Task details =>
Whenever a line contains the string "formation", copy it out of the entries.

Dataset =>
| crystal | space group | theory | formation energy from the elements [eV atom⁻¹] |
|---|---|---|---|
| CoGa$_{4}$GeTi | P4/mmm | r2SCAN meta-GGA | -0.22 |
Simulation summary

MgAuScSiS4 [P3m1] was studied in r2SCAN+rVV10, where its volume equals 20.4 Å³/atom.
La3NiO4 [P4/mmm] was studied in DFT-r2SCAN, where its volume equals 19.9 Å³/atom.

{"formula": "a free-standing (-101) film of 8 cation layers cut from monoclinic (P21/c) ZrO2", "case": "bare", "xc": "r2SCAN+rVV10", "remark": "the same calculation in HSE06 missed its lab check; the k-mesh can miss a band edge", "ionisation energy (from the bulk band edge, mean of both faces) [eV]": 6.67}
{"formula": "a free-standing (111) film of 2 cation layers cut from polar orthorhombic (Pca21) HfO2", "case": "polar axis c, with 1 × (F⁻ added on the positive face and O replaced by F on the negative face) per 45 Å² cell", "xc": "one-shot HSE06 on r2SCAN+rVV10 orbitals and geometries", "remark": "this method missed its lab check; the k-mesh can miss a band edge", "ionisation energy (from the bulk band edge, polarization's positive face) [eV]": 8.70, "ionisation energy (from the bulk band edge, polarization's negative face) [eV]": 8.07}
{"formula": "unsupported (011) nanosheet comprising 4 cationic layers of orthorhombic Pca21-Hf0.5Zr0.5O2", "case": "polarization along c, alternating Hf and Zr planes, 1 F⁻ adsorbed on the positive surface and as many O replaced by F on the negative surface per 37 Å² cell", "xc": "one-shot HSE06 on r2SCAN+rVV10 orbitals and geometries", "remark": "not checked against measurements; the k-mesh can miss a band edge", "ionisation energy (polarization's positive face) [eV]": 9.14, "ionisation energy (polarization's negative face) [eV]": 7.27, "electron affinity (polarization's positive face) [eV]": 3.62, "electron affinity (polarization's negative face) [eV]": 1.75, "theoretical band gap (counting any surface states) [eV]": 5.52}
* * *
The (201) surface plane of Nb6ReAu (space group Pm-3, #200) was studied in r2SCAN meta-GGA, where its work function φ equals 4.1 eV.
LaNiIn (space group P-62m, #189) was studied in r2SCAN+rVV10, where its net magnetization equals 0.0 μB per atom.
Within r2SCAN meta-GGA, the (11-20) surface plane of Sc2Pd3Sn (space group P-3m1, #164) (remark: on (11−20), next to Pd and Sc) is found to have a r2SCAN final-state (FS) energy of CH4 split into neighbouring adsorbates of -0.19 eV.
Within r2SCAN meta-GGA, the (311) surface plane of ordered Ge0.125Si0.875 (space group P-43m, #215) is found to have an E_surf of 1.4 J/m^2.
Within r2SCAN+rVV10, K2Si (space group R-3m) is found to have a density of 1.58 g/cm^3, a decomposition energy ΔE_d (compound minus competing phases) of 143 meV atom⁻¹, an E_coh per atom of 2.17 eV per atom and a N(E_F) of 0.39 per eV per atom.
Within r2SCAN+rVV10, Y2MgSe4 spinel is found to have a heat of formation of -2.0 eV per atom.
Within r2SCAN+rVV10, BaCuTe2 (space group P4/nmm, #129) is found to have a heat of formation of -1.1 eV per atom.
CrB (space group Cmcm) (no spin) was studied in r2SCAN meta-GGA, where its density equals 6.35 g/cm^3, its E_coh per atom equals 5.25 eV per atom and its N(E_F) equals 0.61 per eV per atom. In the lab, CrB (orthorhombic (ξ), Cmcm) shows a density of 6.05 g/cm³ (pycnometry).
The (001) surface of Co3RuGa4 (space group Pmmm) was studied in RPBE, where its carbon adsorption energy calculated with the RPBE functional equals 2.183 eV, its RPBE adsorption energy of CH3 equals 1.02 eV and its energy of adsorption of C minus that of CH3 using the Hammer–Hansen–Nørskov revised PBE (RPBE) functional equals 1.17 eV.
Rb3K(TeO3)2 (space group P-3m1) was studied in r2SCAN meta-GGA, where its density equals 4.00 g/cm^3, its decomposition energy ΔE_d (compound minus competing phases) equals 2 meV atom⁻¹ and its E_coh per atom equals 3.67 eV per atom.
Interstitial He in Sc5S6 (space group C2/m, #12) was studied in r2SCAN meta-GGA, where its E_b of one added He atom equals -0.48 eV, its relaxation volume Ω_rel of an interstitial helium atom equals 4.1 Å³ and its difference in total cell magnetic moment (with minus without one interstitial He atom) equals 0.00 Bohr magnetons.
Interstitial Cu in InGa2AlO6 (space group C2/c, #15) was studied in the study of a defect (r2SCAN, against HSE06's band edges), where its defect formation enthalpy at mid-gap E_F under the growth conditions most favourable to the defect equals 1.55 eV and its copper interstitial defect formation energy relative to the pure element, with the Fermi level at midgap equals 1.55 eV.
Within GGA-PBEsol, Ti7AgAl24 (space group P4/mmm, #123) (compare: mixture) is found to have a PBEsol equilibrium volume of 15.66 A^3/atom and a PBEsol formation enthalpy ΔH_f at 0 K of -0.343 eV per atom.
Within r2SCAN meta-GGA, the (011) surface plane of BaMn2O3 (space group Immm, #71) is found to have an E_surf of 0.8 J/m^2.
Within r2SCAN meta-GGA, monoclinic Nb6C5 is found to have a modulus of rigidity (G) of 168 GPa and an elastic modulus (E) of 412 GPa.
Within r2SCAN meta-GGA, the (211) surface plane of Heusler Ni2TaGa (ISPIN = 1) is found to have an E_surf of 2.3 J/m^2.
==
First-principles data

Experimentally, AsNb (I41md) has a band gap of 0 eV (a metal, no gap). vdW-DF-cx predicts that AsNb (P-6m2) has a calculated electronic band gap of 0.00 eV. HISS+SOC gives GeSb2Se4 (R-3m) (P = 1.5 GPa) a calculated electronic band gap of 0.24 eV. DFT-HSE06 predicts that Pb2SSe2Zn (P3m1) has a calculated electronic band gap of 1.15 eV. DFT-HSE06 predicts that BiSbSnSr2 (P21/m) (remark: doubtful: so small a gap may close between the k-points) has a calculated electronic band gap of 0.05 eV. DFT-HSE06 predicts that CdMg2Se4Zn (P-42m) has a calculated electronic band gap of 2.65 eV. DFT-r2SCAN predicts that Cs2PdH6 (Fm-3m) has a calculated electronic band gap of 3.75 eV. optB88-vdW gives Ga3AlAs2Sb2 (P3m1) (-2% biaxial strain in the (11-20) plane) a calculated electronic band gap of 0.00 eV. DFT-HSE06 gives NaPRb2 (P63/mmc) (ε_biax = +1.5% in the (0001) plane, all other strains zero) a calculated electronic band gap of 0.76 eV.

Final answer =>
| crystal | space group | theory | formation energy from the elements [eV atom⁻¹] |
Within r2SCAN+rVV10, Y2MgSe4 spinel is found to have a heat of formation of -2.0 eV per atom.
Within r2SCAN+rVV10, BaCuTe2 (space group P4/nmm, #129) is found to have a heat of formation of -1.1 eV per atom.
Interstitial Cu in InGa2AlO6 (space group C2/c, #15) was studied in the study of a defect (r2SCAN, against HSE06's band edges), where its defect formation enthalpy at mid-gap E_F under the growth conditions most favourable to the defect equals 1.55 eV and its copper interstitial defect formation energy relative to the pure element, with the Fermi level at midgap equals 1.55 eV.
Within GGA-PBEsol, Ti7AgAl24 (space group P4/mmm, #123) (compare: mixture) is found to have a PBEsol equilibrium volume of 15.66 A^3/atom and a PBEsol formation enthalpy ΔH_f at 0 K of -0.343 eV per atom.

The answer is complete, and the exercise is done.